Posted by Matthias Keller <li...@matthias-keller.ch>.
Nix wrote:
> On 31 May 2007, Graham Murray said:
>
>   
>> Nix <ni...@esperi.org.uk> writes:
>>
>>     
>>> (And, let's be blunt, the pure this-word-is-spammy recognition part of
>>> FuzzyOCR is much less smart than the Bayesian system already present
>>> in SA: FuzzyOCR should really use the Bayesian system to determine the
>>> spamminess of words, I suppose...)
>>>       
>> Or even just act as a MIME part 'decoding' system (like Base64) and feed
>> all words it finds in images into Bayes, along with all other text in
>> the mail, rather than generating a score itself.
>>     
>
> Perhaps so, but if so those words should have a score-multiplier of some
> sort applied, because the fact that those words originated in images is
> itself an obfuscation technique that should be noted in the score.
>   
This has been discussed here again and again and again

first of all, these 10 words found in an image cannot stand against the 
bayes poisoning found in all these messages - so it would literally be 
useless for bayes filtering
secondly, the hit rate of the OCR is pretty bad, so we cannot use exact 
matches - that's exactly why this app is named FUZZYocr, compared to the 
original version which wasn't fuzzy - that's why we have such high hit 
rates with it because it can still find these words even if one or two 
letters are wrong - try to do that with regular expressions and it gets 
ugly and big quite fast....

FuzzyOCR is perfect just the way it is. It might need some tweaking, 
yes, but then it can do exactly what you want.
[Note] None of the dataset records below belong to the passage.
Computed values

formula & space group & system & method & remark & result \\
\hline
tetragonal YSi$_{3}$ & No. 139 & Hf atom occupying an Y lattice site (HfY) (site 1 of 2), 25% Hf & DFT (r2SCAN) & - & density of states within about 0.4 eV of the Fermi level 0.387 states/eV per atom \\
SnGe2 & Pmm2 & In substituting for Sn (site 2 of 4), 1 in 8 & optB88-vdW & - & density of states within about 0.4 eV of the Fermi level 0.110 states/eV per atom \\
α-titanium & - & substitutional Ga (GaTi), 5.56% Ga & WC & - & density of states within about 0.4 eV of the Fermi level 1.267 states/eV per atom \\
hexagonal Mg$_{3}$Pd & No. 185 & neutral vacant Pd site (VPd), 24-atom cell & r2SCAN+D3(BJ)-ATM & - & density of states within about 0.4 eV of the Fermi level 0.402 states/eV per atom \\
GdCd2 & P6/mmm & - & HISS & - & density of states within about 0.4 eV of the Fermi level 0.508 states/eV per atom; spin polarisation near the Fermi level 18.28 %; largest spin moment on one atom 7.402 μB \\
monoclinic Ag$_{5}$Cu$_{4}$ & No. 12 & Pt atom occupying an Ag lattice site (PtAg) (site 2 of 3), 1 in 20 & DFT-PBEsol & - & density of states within about 0.4 eV of the Fermi level 0.301 states/eV per atom \\
orthorhombic Ba$_{2}$Pd$_{3}$AgIn$_{4}$ & No. 21 & - & DFT (LDA) & - & density of states within about 0.4 eV of the Fermi level 0.585 states/eV per atom \\
rhombohedral Mn$_{2}$Ni$_{3}$Ge & No. 166 & neutral Ni antisite on the Ge site (NiGe), 24-atom cell & hybrid DFT (HSE06) & - & density of states within about 0.4 eV of the Fermi level 0.371 states/eV per atom; spin polarisation near the Fermi level -31.07 %; net spin moment of the cell 40.97 μB; largest spin moment on one atom 4.296 μB \\
L12 TaCo3 & Pm-3m & Pt substituting for Ta, 1 in 8 & DFT (r2SCAN) & - & density of states within about 0.4 eV of the Fermi level 0.707 states/eV per atom; spin polarisation near the Fermi level -77.80 %; net spin moment of the cell 18.94 μB; largest spin moment on one atom 1.192 μB \\
cubic Au (gold) & No. 229 & substitutional Cr (CrAu), 3.12% Cr & DFT-PBEsol & - & density of states within about 0.4 eV of the Fermi level 0.322 states/eV per atom; spin polarisation near the Fermi level 10.55 %; net spin moment of the cell 3.983 μB; largest spin moment on one atom 3.648 μB \\
Hf3NbMo2N6 & R3 & W substituting for Hf (site 3 of 3), 1 in 12 & DFT-PBEsol & - & density of states within about 0.4 eV of the Fermi level 0.263 states/eV per atom \\
tetragonal Ba$_{2}$RhPdGa & No. 129 & neutral Pd antisite on the Ga site (PdGa), 30-atom cell & DFT (LDA) & - & density of states within about 0.4 eV of the Fermi level 0.506 states/eV per atom \\
half-Heusler ZrRuSb & - & - & LDA (VWN) & - & density of states within about 0.4 eV of the Fermi level 1.119 states/eV per atom \\
cubic TiAu$_{2}$Al & No. 225 & Pt atom occupying an Au lattice site (PtAu), 1 in 16 & r2SCAN+rVV10+SOC & - & density of states within about 0.4 eV of the Fermi level 0.518 states/eV per atom \\
tetragonal CaPdPtAu$_{4}$ & No. 119 & - & DFT (r2SCAN) & - & density of states within about 0.4 eV of the Fermi level 0.378 states/eV per atom; shear modulus (Hill average) 36.90 GPa; Young's modulus (Hill average) 101.5 GPa; energy of mixing from CaPd2Au4 and CaPt2Au4 in the I4/mmm structure -0.812 meV/atom; Poisson's ratio (Hill average) 0.375; longitudinal speed of sound in a polycrystal 3.567 km/s \\
cubic TaNb$_{3}$B$_{4}$ & No. 221 & - & DFT (r2SCAN) & - & density of states within about 0.4 eV of the Fermi level 0.203 states/eV per atom; energy of mixing from TaB and NbB in the Fm-3m structure -0.589 meV/atom \\
tetragonal Mo$_{6}$PtNi & No. 123 & neutral vacant Ni site (VNi), 32-atom cell & AM05 & - & density of states within about 0.4 eV of the Fermi level 0.925 states/eV per atom \\
trigonal NbWAlC & No. 164 & neutral Al antisite on the C site (AlC) (next to 6 W), 32-atom cell & hybrid DFT (HSE06) & - & density of states within about 0.4 eV of the Fermi level 0.307 states/eV per atom \\
BaSr & P63/mmc & - & DFT (r2SCAN) & - & density of states within about 0.4 eV of the Fermi level 1.482 states/eV per atom \\
half-Heusler UNiSn & - & Cu atom occupying a Ni lattice site (CuNi), 1 in 8 & DFT-PBEsol & - & density of states within about 0.4 eV of the Fermi level 2.133 states/eV per atom; spin polarisation near the Fermi level 82.21 %; net spin moment of the cell 16.66 μB; largest spin moment on one atom 1.815 μB \\
cubic Hf$_{4}$Co$_{7}$Ge$_{6}$ & No. 229 & Ni atom occupying a Co lattice site (NiCo) (6-fold site), 1 in 14 & DFT (r2SCAN) & - & density of states within about 0.4 eV of the Fermi level 0.512 states/eV per atom \\
tetragonal Ba$_{2}$Zn$_{3}$TlSn$_{4}$ & No. 115 & - & DFT (r2SCAN) & doubtful & density of states within about 0.4 eV of the Fermi level 0.245 states/eV per atom \\
tetragonal La$_{5}$AgSn$_{2}$ & No. 139 & Li atom occupying an Ag lattice site (LiAg), 1 in 4 & hybrid DFT (HSE06) & - & density of states within about 0.4 eV of the Fermi level 0.874 states/eV per atom \\
V7Pt & Im-3m & Ni substituting for Pt, 1 in 4 & DFT (r2SCAN) & - & density of states within about 0.4 eV of the Fermi level 1.183 states/eV per atom \\
tetragonal Ti$_{6}$Mo$_{3}$WRh$_{2}$ & No. 107 & - & DFT (LDA) & - & density of states within about 0.4 eV of the Fermi level 1.015 states/eV per atom \\
tetragonal MoNi$_{14}$Ge & No. 123 & Cu atom occupying a Ni lattice site (CuNi) (site 4 of 5), 1 in 28 & DFT-PBEsol & - & density of states within about 0.4 eV of the Fermi level 1.419 states/eV per atom; net spin moment of the cell 5.463 μB; largest spin moment on one atom 0.534 μB \\
full-Heusler MnCo$_{2}$Sn & - & Ta atom occupying a Sn lattice site (TaSn), 1 in 8 & DFT-PBEsol & - & density of states within about 0.4 eV of the Fermi level 0.415 states/eV per atom; spin polarisation near the Fermi level 50.39 %; net spin moment of the cell 41 μB; largest spin moment on one atom 3.338 μB \\
Sr2Au4InSn3 & C222 & Ga substituting for Au (site 2 of 3), 1 in 12 & hybrid DFT (HSE06) & - & density of states within about 0.4 eV of the Fermi level 0.319 states/eV per atom \\
tetragonal Ti$_{4}$FeRh & No. 123 & - & SOGGA11 & - & density of states within about 0.4 eV of the Fermi level 1.113 states/eV per atom \\
tetragonal Mo$_{7}$Ag & No. 123 & - & DFT (r2SCAN) & - & density of states within about 0.4 eV of the Fermi level 0.789 states/eV per atom \\
hexagonal W$_{2}$Ru$_{3}$Ir$_{3}$ & No. 187 & neutral W antisite on the Ru site (WRu), 24-atom cell & r2SCAN+SOC & - & density of states within about 0.4 eV of the Fermi level 0.592 states/eV per atom \\
tetragonal ScHf$_{3}$Ir$_{12}$ & No. 123 & - & DFT-PBEsol & - & density of states within about 0.4 eV of the Fermi level 0.826 states/eV per atom \\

If you want an upper 
limit, just hack the source and add it - it's not too hard. I've added a 
few tweaks myself - for example dont stop if the minimum words was found 
with one scanset but continue unil the minimum+10 have been found.. I 
dont want it to stop at 2 words if a later scanset could find 15

I agree, an upper bound would be quite interesting for a few folks 
(actually I dont mind having a fuzzyocr hit with 20+ hits, that's just 
perfect actually because the FP rate was zero so far) and it shouldn't 
be too hard to add - so you might officially request this for a next 
version or like I said - just do it yourself. If you cant do it, I might 
have a look and give you a hint into the right direction, even tough I'm 
not really a good perl programmer


Matt